In 1951, at age 13, he appeared in the film Jim Thorpe -- All-American, with Burt Lancaster in the lead role. Gray portrayed the Indian athlete Jim Thorpe as a child. Later that year, he was chosen to appear in the science fiction picture The Day the Earth Stood Still. Michael Rennie played the part of the alien who befriends a boy played by Gray. In 1952 he appeared in an uncredited role as one of the many children in Ma and Pa Kettle at the Fair. That same year he played George Murphy's son in MGM's Talk About a Stranger, portraying a boy who saves his money to buy a dog, only to have it killed by a strange reclusive new neighbor played by Kurt Kasznar. Gray in 1952 was also slated to play the part of Tagg Oakley in the syndicated western television series Annie Oakley, starring Gail Davis and Brad Johnson. Billy did perform as Tagg in the first of two pilots produced for that series, in the 1952 episode titled "Bull's Eye", which potential sponsors opted not to purchase and underwrite the series. The role of Tagg later went to 12-year-old Jimmy Hawkins for the series' second pilot, "Annie Gets Her Man", and for the full run of Annie Oakley after sponsors bought the series. Gray instead joined the cast of Father Knows Best, which would premiere nine months after the first broadcast of Annie Oakley in January 1954.
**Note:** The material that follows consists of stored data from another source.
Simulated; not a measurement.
{"formula": "Y3Mg3PdPtCu", "space_group": "P-6", "property": "electric field gradients and quadrupole couplings", "method": {"name": "r²SCAN", "program": "our DFT code", "known_error": "In our tests on 74 crystals, 83 quadrupole couplings of various elements lay typically 10% from the measured ones, and within 25% four times in five, though small ones can be far off."}, "notes": ["The gradients are for atoms at rest. Vzz is the tensor's principal value of largest size. A coupling is the size of eQVzz/h, for the isotope's tabulated quadrupole moment Q (Stone, IAEA, INDC(NDS)-0833, 2021). The gradients are calculated with harder PAW data than usual, which can change the gradients at elements other than Pt by about a tenth.", "Spin–orbit coupling is left out, which can move the gradients at and beside Pt. In our tests it moved some heavy elements' by next to nothing, and Bi's in Bi₂Se₃ by over half.", "The gradient at Pd and Pt is what is left of large parts that cancel. In our repeats of gradients over 0.3 × 10²¹ V/m² that passed our other checks, our DFT code's and VASP's sizes differed by over a quarter at 3 of 36 sites of Pd and 12 of 55 of Pt."], "caution": "Some of these results are doubtful; see the notes after them.", "structure": {"cell": {"a": 7.487, "c": 3.956}, "sites": [["Y", "3j", 0.0846, 0.3389, 0], ["Mg", "3k", 0.4246, 0.3338, 0.5], ["Pd", "1b", 0, 0, 0.5], ["Pt", "1d", "1/3", "2/3", 0.5], ["Cu", "1e", "2/3", "1/3", 0]], "relaxed_in": "r²SCAN", "starting_structure": "a calculated one from the Open Quantum Materials Database"}, "values": {"sites": {"Y": {"Vzz_1e21_V_per_m2": 4.18, "asymmetry": 0.47}, "Mg": {"Vzz_1e21_V_per_m2": -0.39, "asymmetry": 0.12, "isotope": "25Mg", "quadrupole_coupling_size_MHz": 1.87, "highest_NQR_line_MHz": 0.559}, "Pd": {"Vzz_1e21_V_per_m2": 7.74, "asymmetry": 0.0, "isotope": "105Pd", "quadrupole_coupling_size_MHz": 124, "highest_NQR_line_MHz": 37.1}, "Cu": {"Vzz_1e21_V_per_m2": 0.56, "asymmetry": 0.0, "isotope": "63Cu", "quadrupole_coupling_size_MHz": 3.0, "highest_NQR_line_MHz": 1.5}}}, "ground_state": {"method": "r²SCAN", "program": "our DFT code", "energy_above_hull_meV_per_atom": 0, "magnetic_order": "none"}, "notes_on_the_results": {"notes": ["By Löwdin's projections, Pt's d orbitals hold 9.12 electrons, and dxy + dx²−y² − (dxz + dyz)/2 − dz² is +0.03, with z along the axis of Vzz. These counts move charge from anions to cations, so they compare only between sites with like neighbours, and to about 0.03 electron. A positive imbalance makes Vzz more positive, but uneven p orbitals, which aren't counted, often outweigh it.", "At Y, Mg, Pd and Cu, a coarser mesh of k-points may change the gradient by up to a quarter, or by 0.04 × 10²¹ V/m² where it is small."]}, "run_times": {"this_property": ["Our DFT code, r²SCAN single point with electric field gradients, 2 runs (9 atoms, 800 eV cutoff): 43 s (1,200 k-points) and 70 s (2,541 k-points) on 16 vCPUs (AMD EPYC).", "Our DFT code, r²SCAN single point (9 atoms, 588 k-points): 41 s on 4 vCPUs (AMD EPYC).", "Together these used 33 vCPU-minutes."]}}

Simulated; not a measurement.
{"formula": "K2CoO3", "space_group": "Cmcm", "property": "magnetic ground state among collinear orders", "method": {"name": "r²SCAN+U (U = 2.3 eV on Co)", "program": "dft", "known_error": "On oxides and halides with a U in our tests, it told rightly whether a magnet has a net moment or is an antiferromagnet in 158 of 184, missed measured ordered moments by 0.3 μB on average, and gave an order to 10 of 11 that really have none. Its competing phases and elements may have used any of our builds. Put on one zero, their energies agreed within 0.13 meV per atom in nine of ten, but about one magnetic run in fifty ended in another state."}, "notes": ["The moments are spins alone, and a site's is that within a sphere whose radius is about 0.4 of its atom's shortest bond.", "A label such as O1 counts that element's sites, in the structure's order.", "In our tests on oxides, the gap in r²SCAN with a U missed measured ones by 0.5 eV on average, and was about as often too wide as too narrow."], "caution": "Some of these results are doubtful; see the notes after them.", "values": {"magnetic_order": "antiferromagnetic", "kind_of_order_is_decided_in_this_method": true, "net_moment_μB_per_formula_unit": 0.0, "site_moments_μB": {"Co": [2.11, -2.11], "O1": [0.48, -0.48]}, "list_of_orders": [{"order": "the ground state's order (spins opposed in all of the Co–Co pairs at 2.85 Å and none at 5.98 Å)", "energy_meV_per_magnetic_atom": -38}, {"order": "spins opposed in all of the Co–Co pairs at 2.85 Å and all at 5.98 Å", "energy_meV_per_magnetic_atom": -37}, {"order": "spins opposed in all of the Co–Co pairs at 2.85 Å and half at 5.98 Å", "energy_meV_per_magnetic_atom": -35}, {"order": "spins opposed in half of the Co–Co pairs at 2.85 Å and half at 5.98 Å", "energy_meV_per_magnetic_atom": -18.6}, {"order": "parallel spins", "energy_meV_per_magnetic_atom": 0}]}, "structure": {"cell": {"a": 9.719, "b": 6.975, "c": 5.293}, "sites": [["K", "8g", 0.1607, 0.1539, 0.25], ["Co", "4c", 0, 0.5765, 0.25], ["O", "4c", 0, 0.8314, 0.25], ["O", "8e", 0.375, 0, 0]], "relaxed_in": "r²SCAN+U (U = 2.3 eV on Co)", "starting_structure": "a calculated one from the Alexandria database"}, "ground_state": {"method": "r²SCAN+U", "program": "dft", "energy_above_hull_meV_per_atom": 33}, "notes_on_the_results": {"notes": ["By their coarse meshes of k-points, the list's energies can be several meV off.", "The crystal lies 33 meV per atom above another structure of this formula, one from Alexandria in space group Cmce.", "Spins are opposed in all of the Co–Co pairs at 2.85 Å. The spins form alternating (001) layers, 2.6 Å apart.", "This is the lowest state found from ten collinear starts. The list's distances and energies, per Co, are from rougher runs with fewer k-points, on the structure relaxed from parallel spins. With the full k-points, and relaxed only where that promised a gain, this state lies 38 meV per Co below parallel spins. Relaxing this order promised next to no gain, so its structure is the one to which the parallel start relaxed. The list leaves out further states, from −18.6 up.", "The electrons with a U may settle in several states, and this is the lowest that a search found in this cell. A run that starts from free atoms' orbitals, with high parallel spins, ends instead in a metal with moments of 2.8 μB. That lies 73 meV per atom above the lowest state that a search of the orbitals finds, with both on a starting guess that a learned potential had relaxed and DFT hadn't."]}}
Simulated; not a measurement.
{"formula": "Ta6Mo5Ni", "space_group": "Immm", "property": "plasma frequency and Fermi velocity", "method": {"name": "r²SCAN", "program": "The DFT code and BoltzTraP2 26.3.1", "known_error": "In our tests on 28 metals, its plasma frequencies missed the measured ones by 13% in the median and were mostly too high, most of all in the magnets Fe and FeSn, at 1.7 and 2.6 times the measured."}, "notes": ["The sums over the Fermi surface are at 300 K, without spin–orbit coupling. The plasma frequency is Drude's, unscreened. All electrons are taken to have one mean free path λ, which isn't calculated. Correlations that make electrons heavier are left out.", "These are the figures of the magnetic order that is given, and can change much with that order."], "caution": "Some of these results are doubtful; see the notes after them.", "values": {"plasma_frequency_eV": 4.09, "rms_fermi_velocity_1e5_m_per_s": 4.4, "resistivity_times_mean_free_path_1e-16_ohm_m2": 14.6, "lowest_plasma_frequency_eV": 3.96, "highest_plasma_frequency_eV": 4.31, "resistivity_times_mean_free_path_along_best_axis_1e-16_ohm_m2": 13.9, "resistivity_times_mean_free_path_along_worst_axis_1e-16_ohm_m2": 15.0}, "structure": {"cell": {"a": 4.513, "b": 6.39, "c": 13.561}, "sites": [["Ta", "4g", 0, 0.2471, 0], ["Ta", "8l", 0, 0.2513, 0.3331], ["Mo", "2b", 0, 0.5, 0.5], ["Mo", "4i", 0, 0, 0.1671], ["Mo", "4j", 0.5, 0, 0.3378], ["Ni", "2c", 0.5, 0.5, 0]], "relaxed_in": "r²SCAN", "starting_structure": "a calculated one from the Alexandria database"}, "ground_state": {"method": "r²SCAN", "program": "dft", "energy_above_hull_meV_per_atom": 35, "magnetic_order": "antiferromagnetic", "kind_of_order_is_decided_in_this_method": false}, "notes_on_the_results": {"notes": ["The plasma frequency is 4.31 eV along b, 3.98 along a and 3.96 along c, with a root mean square of 4.09. On their own k-mesh, these sums have 0.54 states per eV and atom at the Fermi level.", "The resistivity times λ is 13.9 × 10⁻¹⁶ Ω m² along b, 14.8 along a and 15.0 along c, with a harmonic mean of 14.6.", "These figures aren't quite converged: between the two densest k-meshes that were used, the lowest, the middle and the highest plasma frequency differ by 0.10, 0.10 and 0.17 eV, and their root mean square by 3%.", "A check of the slopes at some points suggests that the interpolation makes the plasma frequency about 4% too low.", "The remaining notes are on the crystal's structure and ground state.", "The magnetic order is undecided, since the lowest states are too close to rank with confidence. Only some starts reach its moments, and DFT often gives such a metal moments that the real one lacks, so this one's may not be real."]}, "run_times": {"this_property": ["r²SCAN single point with band energies, 67 runs (24 atoms, 288 k-points, spin-polarised): from 1.7 min (bands at 61 k-points) to 4.3 min (bands at 293 k-points) on 16 vCPUs (AMD EPYC), summing to 3.5 h.", "BoltzTraP2, band interpolation and Boltzmann transport, 4 runs (24 atoms): from 6 s (28 bands, 432 irreducible k-points) to 12 s (28 bands, 1,171 irreducible k-points) on 4 vCPUs (AMD EPYC), summing to 32 s.", "BoltzTraP2, band interpolation and Boltzmann transport, 2 runs (24 atoms, 28 bands): 77 s (3,596 irreducible k-points) and 7.1 min (10,537 irreducible k-points) on 32 vCPUs.", "Together these used 61 vCPU-hours."]}}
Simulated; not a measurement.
{"formula": "AgGaCr2O8", "space_group": "P-3", "property": "band gap", "method": {"name": "HSE06, without phonons or spin–orbit coupling, but for the values that name the coupling", "program": "dft", "known_error": "We have no test on chromates, and in our tests on 35 oxides of other early transition metals with wide gaps, HSE06 lay 1.0 eV above the measured edge of absorption on average."}, "notes": ["The chromate ion also absorbs light below this gap, by an excitation within the ion, so the gap is no edge of absorption.", "HSE06's band edges were sought on its k-mesh, at points where the ground state's bands lie at or near their edges, and where its own levels pointed to a narrower gap. So a place that symmetry doesn't fix is usually taken from those bands, and is only rough.", "Coordinates of k are in the reciprocal axes of the conventional cell."], "values": {"band_gap_eV": 3.1, "gap_type": "indirect", "valence_top_at": "Γ", "conduction_bottom_at": "near k = (0.42, −0.4, 0.4)", "least_direct_gap_eV": 3.16, "least_direct_gap_at": "near k = (0.42, −0.4, 0.33)", "band_gap_with_spin_orbit_eV": 3.04}, "structure": {"cell": {"a": 5.405, "c": 6.358}, "sites": [["Ag", "1a", 0, 0, 0], ["Ga", "1b", 0, 0, 0.5], ["Cr", "2d", "1/3", "2/3", 0.2324], ["O", "2d", "1/3", "2/3", 0.9832], ["O", "6g", 0.1434, 0.33, 0.3134]], "relaxed_in": "r²SCAN", "starting_structure": "a calculated one from the Alexandria database"}, "ground_state": {"method": "r²SCAN", "program": "dft", "energy_above_hull_meV_per_atom": 22, "band_gap_eV": 1.91, "magnetic_order": "none"}, "notes_on_the_results": {"notes": ["The gap with spin–orbit coupling is HSE06's, less the 0.06 eV that the coupling takes from the gap in r²SCAN on this structure."]}, "run_times": {"this_property": ["HSE06 single point with band energies (12 atoms, 72 k-points, bands at 3 k-points): 21 s on 16 vCPUs (AMD EPYC).", "r²SCAN+SOC single point with band energies (12 atoms, 72 k-points, with a search for the band edges over many further k-points): 11 s on 16 vCPUs (AMD EPYC).", "Together these used 8.5 vCPU-minutes.", "Of these, the runs added for a study of the band edges with spin–orbit coupling (methods run: r²SCAN+SOC) used 2.9 vCPU-minutes.", "A calculation may also rest on runs that weren't added for it."]}}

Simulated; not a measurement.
{"formula": "Sc2O(TeO3)2", "space_group": "C2/c", "property": "orbital make-up of the electronic states", "method": {"name": "r²SCAN, with Löwdin's projections of the states", "program": "our DFT code", "known_error": "In our tests on 61 crystals, our DFT code and VASP agreed within 0.05 eV on a centre and 1 point on a share nine times in ten, but another choice of orbitals often changes a share by 10 to 60% of itself, and typically moves a centre by 0.1 eV, or by 0.3 for an early metal's d and 0.7 for a metal's p."}, "notes": ["Our DFT code projects the states on free atoms' orbitals, made orthogonal by Löwdin's method, and our own script averages over energy, so counts and shares are approximate.", "A shell's centre is the mean energy of the middle 80% of its filled states, over all its element's atoms, and its marks are the means around their 10% and 90% points. Its count includes its share of the bonds, so a formally empty shell has one too.", "What a shell has below the lowest energy that is counted, as in the 2s bands of N, O and F, is left out, so its count can be short.", "Energies are from the valence-band top, and states are counted down to −12 eV, or −17 for Te 5s. A shell may have gaps between its marks, so its centre is a mean and needn't be a level. Weight in a distant band can pull a mark far out, and the centre too.", "The shares of the highest filled and the lowest empty state are means over any states that are degenerate with them. Those within 0.3 eV can differ, since a flatter band nearby can outweigh that state.", "The rest of the states lies in shells that aren't named, such as most elements' outer s, or in no orbital, as between the atoms. Most metals' empty p shells aren't projected on, so their neighbours' counts and shares take in part of that weight.", "The d shell of Sc is wide enough to take in part of the neighbours' states, so its weight in the filled states can be too high.", "These states are calculated without spin–orbit coupling, which would split Te 5p.", "The remaining notes are on the crystal's structure and ground state.", "The gap in r²SCAN is typically 20 to 30% too narrow, by our tests."], "structure": {"cell": {"a": 9.273, "b": 8.039, "c": 9.933, "beta": 115.13}, "sites": [["Sc", "8f", 0.131, 0.0734, 0.4396], ["Te", "8f", 0.2154, 0.2549, 0.8009], ["O", "4e", 0, 0.9455, 0.25], ["O", "8f", 0.0992, 0.118, 0.0732], ["O", "8f", 0.1942, 0.4296, 0.0786], ["O", "8f", 0.2209, 0.2846, 0.3563]], "relaxed_in": "r²SCAN", "starting_structure": "a calculated one from the Alexandria database"}, "values": {"filled_shells": {"Sc 3d": {"electrons_per_atom": 1.1, "centre_eV": -2.99, "lower_mark_eV": -5.5, "upper_mark_eV": -1.1}, "Te 5s": {"electrons_per_atom": 1.4, "centre_eV": -8.04, "lower_mark_eV": -9.8, "upper_mark_eV": -0.7}, "Te 5p": {"electrons_per_atom": 1.9, "centre_eV": -4.3, "lower_mark_eV": -5.5, "upper_mark_eV": -1.1}, "O 2p": {"electrons_per_atom": 5.0, "centre_eV": -2.61, "lower_mark_eV": -5.3, "upper_mark_eV": -0.7}}, "shares_within_0.3_eV_of_the_valence_band_top_percent": {"O 2p": 85, "Te 5s": 6, "Te 5p": 5, "Sc 3d": 2, "the rest": 2}, "shares_within_0.3_eV_of_the_conduction_band_bottom_percent": {"Te 5p": 40, "Sc 3d": 32, "O 2p": 13, "Te 5s": 1, "the rest": 13}, "shares_of_the_highest_filled_state_percent": {"O 2p": 85, "Te 5s": 7, "Te 5p": 3, "Sc 3d": 3, "the rest": 2}, "shares_of_the_lowest_empty_state_percent": {"Te 5p": 44, "Sc 3d": 25, "O 2p": 13, "Te 5s": 1, "the rest": 17}}, "ground_state": {"method": "r²SCAN", "program": "our DFT code", "energy_above_hull_meV_per_atom": 80, "magnetic_order": "none"}, "run_times": {"this_property": ["Our DFT code, r²SCAN single point with density of states (22 atoms, 5×5×5 k-mesh, 10×10×10 k-mesh for the density of states): 67 s on 16 vCPUs (AMD EPYC)."]}}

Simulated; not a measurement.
{"formula": "Mg4AgZn", "space_group": "I422", "property": "Raman spectrum", "method": {"name": "harmonic modes at Γ, from force constants by perturbation theory in r²SCAN", "program": "The DFT code, with our own scripts for the modes and their symmetries", "known_error": "In our tests on 8 metals, half of 23 measured Raman lines were met within 2.1%, but three were 13 to 15% off."}, "notes": ["The lines' areas aren't calculated.", "The k-points can move a metal's low modes far: in our tests a denser mesh raised one by half in one metal, and made a large imaginary one real in another."], "caution": "Some of these results are doubtful; see the notes after them.", "values": {"lines_allowed_by_symmetry": 8, "strongest_line_cm-1": null, "strongest_line_percent_of_area": null, "strongest_line_efficiency_1e-9_per_cm_per_sr": null, "total_efficiency_1e-9_per_cm_per_sr": null, "lines": [{"frequency_cm-1": 104, "symmetry": "E", "kinetic_energy_and_motion": "Ag 46%, Mg 43%"}, {"frequency_cm-1": 114, "symmetry": "E", "kinetic_energy_and_motion": "Zn 51%, Mg 44%"}, {"frequency_cm-1": 168, "symmetry": "B1", "kinetic_energy_and_motion": "Mg 100%"}, {"frequency_cm-1": 210, "symmetry": "B1", "kinetic_energy_and_motion": "Mg 100%"}, {"frequency_cm-1": 211, "symmetry": "A1", "kinetic_energy_and_motion": "Mg 100%"}, {"frequency_cm-1": 212, "symmetry": "B2", "kinetic_energy_and_motion": "Mg 100%"}, {"frequency_cm-1": 228, "symmetry": "E", "kinetic_energy_and_motion": "Mg 95%"}, {"frequency_cm-1": 239, "symmetry": "E", "kinetic_energy_and_motion": "Mg 82%"}], "optical_modes_by_where_symmetry_allows_them": {"Raman": "A1 + 2B1 + B2", "infrared": "3A2", "Raman and infrared": "4E"}}, "structure": {"cell": {"a": 6.698, "c": 5.32}, "sites": [["Mg", "8j", 0.1623, 0.6623, 0.25], ["Ag", "2a", 0, 0, 0], ["Zn", "2b", 0, 0, 0.5]], "relaxed_in": "r²SCAN", "starting_structure": "a calculated one from the Alexandria database"}, "ground_state": {"method": "r²SCAN", "program": "dft", "energy_above_hull_meV_per_atom": 22, "magnetic_order": "none"}, "notes_on_the_results": {"notes": ["In r²SCAN the crystal has no gap, so any laser would be in resonance.", "A separate calculation of its harmonic spectrum, by frozen waves, found no imaginary mode at its own wavevectors."]}, "run_times": {"this_property": ["r²SCAN DFPT Γ-point phonons with their ground state (6 atoms, 720 k-points): 4.0 min on 16 vCPUs (Intel Xeon)."]}}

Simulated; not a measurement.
{"formula": "MnRu2Ir5", "space_group": "I4/mmm", "property": "Mössbauer parameters", "of": {"nucleus": "193Ir"}, "method": {"name": "r²SCAN", "program": "our DFT code", "known_error": "In our tests its isomer shifts missed 7 measured ones by 0.12 mm/s on average, of a range of 2.5, but none was in an alloy."}, "notes": ["The parameters are for atoms at rest. They are calculated with harder PAW data than usual. Velocities are for the γ ray of 73 keV. The splitting has the sign of eQVzz, for the ground level's tabulated quadrupole moment Q of +751 mb (Stone, IAEA, INDC(NDS)-0833, 2021). A site's number counts its element's sites in the structure's order.", "The hyperfine field rests on the calculated magnetic order, leaves out its orbital and dipolar parts, which can be as large, and isn't given as a value. It has hardly been tested at this nucleus, and may be several times off.", "The isomer shift is against Ir metal, from the density at the nucleus by a straight line that is fitted to the measured shifts of 7 sites. So few sites make the known error itself unsure, and five of them are complex ions, which we calculated in salts of our own choice. We have compared this nucleus's splitting with measurement in only one oxide, where they agreed.", "Spin–orbit coupling is left out, which can move the gradients at and beside Ir. In our tests it moved some heavy elements' by next to nothing, and Bi's in Bi₂Se₃ by over half.", "The gradients are those of the magnetic state, whose order, uneven filling of the orbitals or slight distortion can give a site a gradient or an asymmetry that the structure's symmetry forbids.", "In our repeats, our DFT code's and VASP's largest splittings of this nucleus differed by over a quarter in 8 of 34 crystals.", "The remaining notes are on the crystal's structure and ground state.", "r²SCAN can give a metal moments that are too large, or that the real one lacks, and can choose the wrong order."], "structure": {"cell": {"a": 3.808, "c": 15.34}, "sites": [["Mn", "2a", 0, 0, 0], ["Ru", "4e", 0, 0, 0.2491], ["Ir", "2b", 0, 0, 0.5], ["Ir", "8g", 0, 0.5, 0.127]], "relaxed_in": "r²SCAN", "starting_structure": "a calculated one from the Alexandria database"}, "values": {"sites": {"Ir1": {"isomer_shift_mm_per_s": 0.34, "contact_hyperfine_field_T": null}, "Ir2": {"isomer_shift_mm_per_s": 0.61, "contact_hyperfine_field_T": null}}, "mean_isomer_shift_mm_per_s": 0.55}, "ground_state": {"method": "r²SCAN", "program": "our DFT code", "energy_above_hull_meV_per_atom": 14, "magnetic_order": "ferromagnetic"}, "notes_on_the_results": {"notes": ["At Ir1 the calculation gives a contact hyperfine field of −70.7 T, counted as positive along the crystal's net spin moment.", "At Ir2 the calculation gives a contact hyperfine field of −32.6 T, counted as positive along the crystal's net spin moment.", "By Löwdin's projections, Ir1's d orbitals hold 7.94 electrons, and dxy + dx²−y² − (dxz + dyz)/2 − dz² is +0.08, with z along the axis of Vzz; Ir2's d orbitals hold 7.88 electrons, and dxy + dx²−y² − (dxz + dyz)/2 − dz² is +0.04, with z along the axis of Vzz. These counts move charge from anions to cations, so they compare only between sites with like neighbours, and to about 0.03 electron. A positive imbalance makes Vzz more positive, but uneven p orbitals, which aren't counted, often outweigh it."]}, "run_times": {"this_property": ["Our DFT code, r²SCAN single point with electric field gradients, 2 runs (8 atoms, spin-polarised, 800 eV cutoff): 1.8 min (1,728 k-points) and 3.9 min (3,888 k-points) on 16 vCPUs (AMD EPYC).", "Our DFT code, r²SCAN single point (8 atoms, 800 k-points, spin-polarised): 73 s on 4 vCPUs (AMD EPYC).", "Together these used 97 vCPU-minutes."]}}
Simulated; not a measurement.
{"formula": "Sc4MgCo3", "space_group": "P4/mmm", "property": "Bader charges", "method": {"name": "r²SCAN, with Bader's analysis of the density", "program": "our DFT code", "known_error": "In our tests on over 100 crystals, our DFT code's and VASP's mean charges of an element differed by 0.01 e in the median, and by about 0.3 e at most, in perchlorates, where our DFT code's match a calculation with all the electrons."}, "notes": ["Sites are numbered by element in the order of the structure's list, and are given only where an element's atoms differ by 0.05 e or more.", "A Bader charge is not an oxidation state: in a salt it's usually smaller, and in an alloy it also counts how the atoms share the space.", "Our own script averages the atoms' charges, and gives any maximum of the density on a bond between two like atoms of a non-metal or metalloid to those atoms.", "Electrons between the atoms, as in an electride, count as an atom's unless the density has a maximum there.", "The remaining notes are on the crystal's structure and ground state.", "r²SCAN puts the magnetic metals Cr, Fe and Co too low in energy beside many of their compounds, so one that has been made can seem unstable, most of all where that element is among its competing phases.", "r²SCAN can give a metal moments that are too large, or that the real one lacks, and can choose the wrong order."], "structure": {"cell": {"a": 3.164, "c": 14.119}, "sites": [["Sc", "2g", 0, 0, 0.1702], ["Sc", "2g", 0, 0, 0.3894], ["Mg", "1c", 0.5, 0.5, 0], ["Co", "1d", 0.5, 0.5, 0.5], ["Co", "2h", 0.5, 0.5, 0.2732]], "relaxed_in": "r²SCAN", "starting_structure": "a guess, made by putting other elements into another crystal's structure, and relaxing or resizing it with learned potentials"}, "values": {"mean_charges_e": {"Sc": 1.35, "Mg": -0.03, "Co": -1.79}, "charges_of_unlike_sites_e": {"Sc1": 1.26, "Sc2": 1.44, "Co1": -1.48, "Co2": -1.94}, "mean_basin_volumes_Å3": {"Sc": 12.2, "Mg": 22.4, "Co": 23.4}}, "ground_state": {"method": "r²SCAN", "program": "our DFT code", "energy_above_hull_meV_per_atom": 1, "magnetic_order": "ferromagnetic"}, "run_times": {"this_property": ["Our DFT code, r²SCAN single point with Bader charges (8 atoms, 676 k-points, spin-polarised): 86 s on 4 vCPUs (AMD EPYC)."]}}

After Gray's brief work on the Annie Oakley series, Warner Bros. in 1953 cast Gray as Wesley Winfield in By the Light of the Silvery Moon, a sequel to On Moonlight Bay (1951) in which Gray had played the role of the same Wesley Winfield. He appeared as Alan in the 1953 episode "Shot in the Dark" of the Adventures of Superman, starring George Reeves. In that episode's plot, the character Alan takes a photograph of Superman that could expose the hero's secret identity. Also in 1953 Billy Gray appeared in "The Girl Next Door" as Dan Dailey's son Joe Carter. In 1953 Billy Gray appeared in "All I Desire" as Barbara Stanwyck's son Ted Murdoch.
In 1955, Gray appeared in The Seven Little Foys, which starred Bob Hope as famed vaudeville entertainer Eddie Foy, in the teen role of Bryan Lincoln Foy. In 1957, while still on Father Knows Best, Gray appeared as Mike Edwards in the episode "Come Back Darling Asta" of Peter Lawford's NBC crime series The Thin Man, based on the work of Dashiell Hammett.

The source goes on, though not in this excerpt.